I met up with some of the folks from training in a district of downtown Seoul called Itaewon on Saturday afternoon. It took me forty-five minutes: 10 minute walk to busstop, 15 minute ride to Hapjeong Station (line 2-6 junction), 5 minutes wandering around the station, 15 minutes on Line 6 subway to Itaewon Station, Exit 1, where Karen was kind enough to wait for me.

Above is a map of a small section of the subway. I live about at the last "o" in Omokgyo. For a full-size map, click here. On the way home, I successfully navigated to the station and made it to the busstop. I was unsure which side of the road to stand on, and every bus was packed like a proverbial sardine can. Twenty minutes of that would be okay, but an hour was too much (if I was headed out instead of in), so I took a taxi. It only cost 5000 W from Hapjeong to my officetel.

Now, about Itaewon: this is the best-known hang-out area for ex-pats in Seoul. Initial stop was 3 Alley, Karen's favorite place--by 15:00, I was hungry, and got a huge, well-cooked sirloin steak with some delicious potatoes for 18,500 W, about what you'd pay at Outback back home.

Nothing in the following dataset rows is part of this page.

{"compound": "cubic Co4WAl", "space_group": "F-43m", "method": "PET-OMat-S (machine-learned potential)", "lowest optical phonon at the zone centre (negative if imaginary) [cm⁻¹]": -93.89}
{"compound": "ZnGeN2", "space_group": "R3m", "system": "+1.6% biaxial strain in the (0001) plane", "experiment": "unstrained ZnGeN2 (Pna21): band gap 3.2 eV", "method": "PBEsol0", "calculated band gap [eV]": 0.98}
{"compound": "monoclinic InMgTe2I", "space_group": "P2/m", "method": "PBEsol", "energy of formation [eV per atom]": -0.44}
{"compound": "orthorhombic CoCrF2Cl2", "space_group": "Cmmm", "method": "PBEsol", "lowest optical phonon at the zone centre (negative if imaginary) [cm⁻¹]": -31.36}
{"compound": "orthorhombic Ru2SrBaO6", "space_group": "Imm2", "system": "+3% uniaxial deformation along [010]", "method": "SevenNet-0 (machine-learned potential)", "volume [Å³ per atom]": 13.2}
{"compound": "tetragonal Ni5PtCoFe7", "space_group": "P4mm", "method": "PBEsol", "energy of formation [eV per atom]": -0.03}
{"compound": "Au2PbGeSe4", "space_group": "I-4", "method": "PET-MAD-S 1.6 (machine-learned potential)", "volume [Å³ per atom]": 28.1}
{"compound": "PbSi3C2Ge2", "space_group": "Cmm2", "system": "-3% uniaxial strain along [001], other dimensions held", "method": "SevenNet-l3i5 (machine-learned potential)", "remark": "doubtful: it relaxed to a cell whose proportions differ from the given one's by over 8%", "energy relative to the unstrained cell [meV/atom]": 6.331, "uniaxial stress, positive in tension [GPa]": -4.015}
{"compound": "tetragonal ZnCdTe2", "space_group": "P-4m2", "method": "PBE", "calculated band gap [eV]": 0.72}
{"compound": "trigonal Ge4Si5C3", "space_group": "P3m1", "system": "external pressure of 6 GPa", "method": "r2SCAN+D3(BJ)", "change in volume [%]": -5.310}
{"compound": "monoclinic AlCuCl4", "space_group": "P2/m", "system": "-1.2% uniaxial deformation along [100]", "method": "PBE+D3(BJ)", "lattice constant a [Å]": 5.682, "lattice constant b [Å]": 3.463, "lattice constant c [Å]": 6.240, "density [g/cm³]": 3.143, "mean distance to the nearest neighbour [Å]": 2.347, "shortest distance from Cu to its first shell of neighbours [Å]": 2.461}
{"compound": "Na3As-type Na3Sb", "experiment": "volume 29.48 Å³/atom (diffraction)", "method": "PBEsol", "volume [Å³ per atom]": 28.8}
{"compound": "orthorhombic GaInP2", "space_group": "Pmn21", "system": "+2% strain along [100], no Poisson relaxation", "experiment": "unstrained GaInP2 (alloy, F-43m): band gap 1.9 eV (295 K)", "method": "GLLB-SC", "calculated band gap [eV]": 1.87}
{"compound": "Li8HfO6", "space_group": "R-3", "method": "PBEsol", "mean electron mass [electron masses]": 0.60}
{"compound": "Cu3Pb", "space_group": "P-6m2", "method": "MACE-MPA-0 (machine-learned potential)", "energy of formation [eV per atom]": 0.36}
{"compound": "HfZr2GeO8", "space_group": "P-4m2", "method": "PBE", "volume [Å³ per atom]": 11.3}
{"compound": "monoclinic LiKH2Te2", "space_group": "Pm", "system": "+1.6% uniaxial deformation along [001]", "method": "optB88-vdW", "mean electron mass [electron masses]": 0.51}
{"compound": "Pb2SSe", "system": "nanosheet", "method": "HSE06", "remark": "doubtful", "ionization potential [eV]": 4.61}
{"compound": "orthorhombic Cd2BaS3", "space_group": "Cmmm", "system": "external pressure of 2 GPa", "method": "PBEsol", "lattice constant a [Å]": 5.144, "lattice constant b [Å]": 15.01, "lattice constant c [Å]": 3.982, "density [g/cm³]": 4.949, "mean distance to the nearest neighbour [Å]": 2.608}
{"compound": "orthorhombic Au2Cs2Br5F", "space_group": "Fmm2", "method": "PBEsol", "mean electron mass [electron masses]": 0.40}
{"compound": "tetragonal Li2BC2", "space_group": "I4/mmm", "system": "cell parameters taken from Sc2BC2", "method": "PBE", "density of states within about 0.2 eV of the Fermi level [states/eV per atom]": 0.511}
{"compound": "monoclinic Ga6Se7", "space_group": "P21/m", "method": "vdW-DF-cx", "calculated band gap [eV]": 0.00}
{"compound": "Ba6IrMn5O18", "space_group": "P3m1", "method": "PBE+U", "net moment [μB per atom]": 0.65}
{"compound": "orthorhombic Al2GaP2As", "space_group": "Imm2", "system": "shear strain of +1.5% between the [001] and [100] directions", "method": "GFN1-xTB (tight binding)", "lowest optical phonon at the zone centre (negative if imaginary) [cm⁻¹]": 82.34}
{"compound": "LiYHfZrO6", "space_group": "I-4", "method": "PBE", "energy of formation [eV per atom]": -3.16}
{"compound": "Ba2CaWO6", "space_group": "I4/m", "method": "PBEsol", "mean electron mass [electron masses]": 0.81}
{"compound": "trigonal Hf2SSeTe2", "space_group": "P3m1", "method": "r2SCAN+rVV10", "calculated band gap [eV]": 0.00}
{"compound": "cubic ZnTe", "space_group": "F-43m", "experiment": "volume 28.22 Å³/atom (diffraction)", "method": "PBE", "volume [Å³ per atom]": 29.3}
{"compound": "monoclinic Al3GaN4", "space_group": "Cm", "method": "r2SCAN", "hole mass (harmonic mean over directions) [m_e]": 0.684}
{"compound": "hexagonal CdS", "space_group": "P-6m2", "method": "WC", "mean Fermi velocity [10⁵ m/s]": 3.814}
{"compound": "monoclinic NiW2P3", "space_group": "C2/m", "method": "PBE", "volume [Å³ per atom]": 14.2}
{"compound": "calcite-type GaBO3", "space_group": "R-3c", "system": "+2% equibiaxial strain in (10-10)", "method": "PBEsol", "mean electron mass [electron masses]": 0.54}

Later, we went to buy me a cellphone, and walked down the street to an Irish pub called Wolfhound while waiting for the account to be set up (visited my first PC-bang, as well, to print off a copy of my passport for the cellphone paperwork). They had a number of Irish ales, but the music was geared to the, um, younger crowd. Final stop was Seoul Bar, where the conversation was monopolized by a tall, obnoxious Scandanavian named Johann who is a safety inspector for KAL. Also met a bushy-browed Scot named Bob who is an operations specialist for the subway system.

On the way home, I finally bought a T-Money card, which is a public transport pass you just place on a sensor pad at the beginning and end of your trip, and it subtracts the correct amount from your account.

Though I'm not really a bar-crawler these days, it was fun, and I saw lots of places I want to come back to visit: Turkish kabobs, tandoori, Thai food. Oh, and Outback Steakhouse.
UPDATE (9/9/08, 8:00 PM): Photo of Seoul subway car on the way home, taken with my cellphone--
Seoul Metro subway car


Kelsey said...

Ah, Itaewon. So useful to foreigners, and sketchy.


Adam said...

Wanted to let you know I'm enjoying your blog. I'm spending a year on Kyushu in Japan and am coming to visit South Korea this week, so I was searching for interesting blogs. Even after my trip to Korea is over, I imagine I will continue to read your posts. Your journeys and thoughts mirror mine (also an American) even though the destination country is different.

Rod said...

The subway car looks very orderly and clean.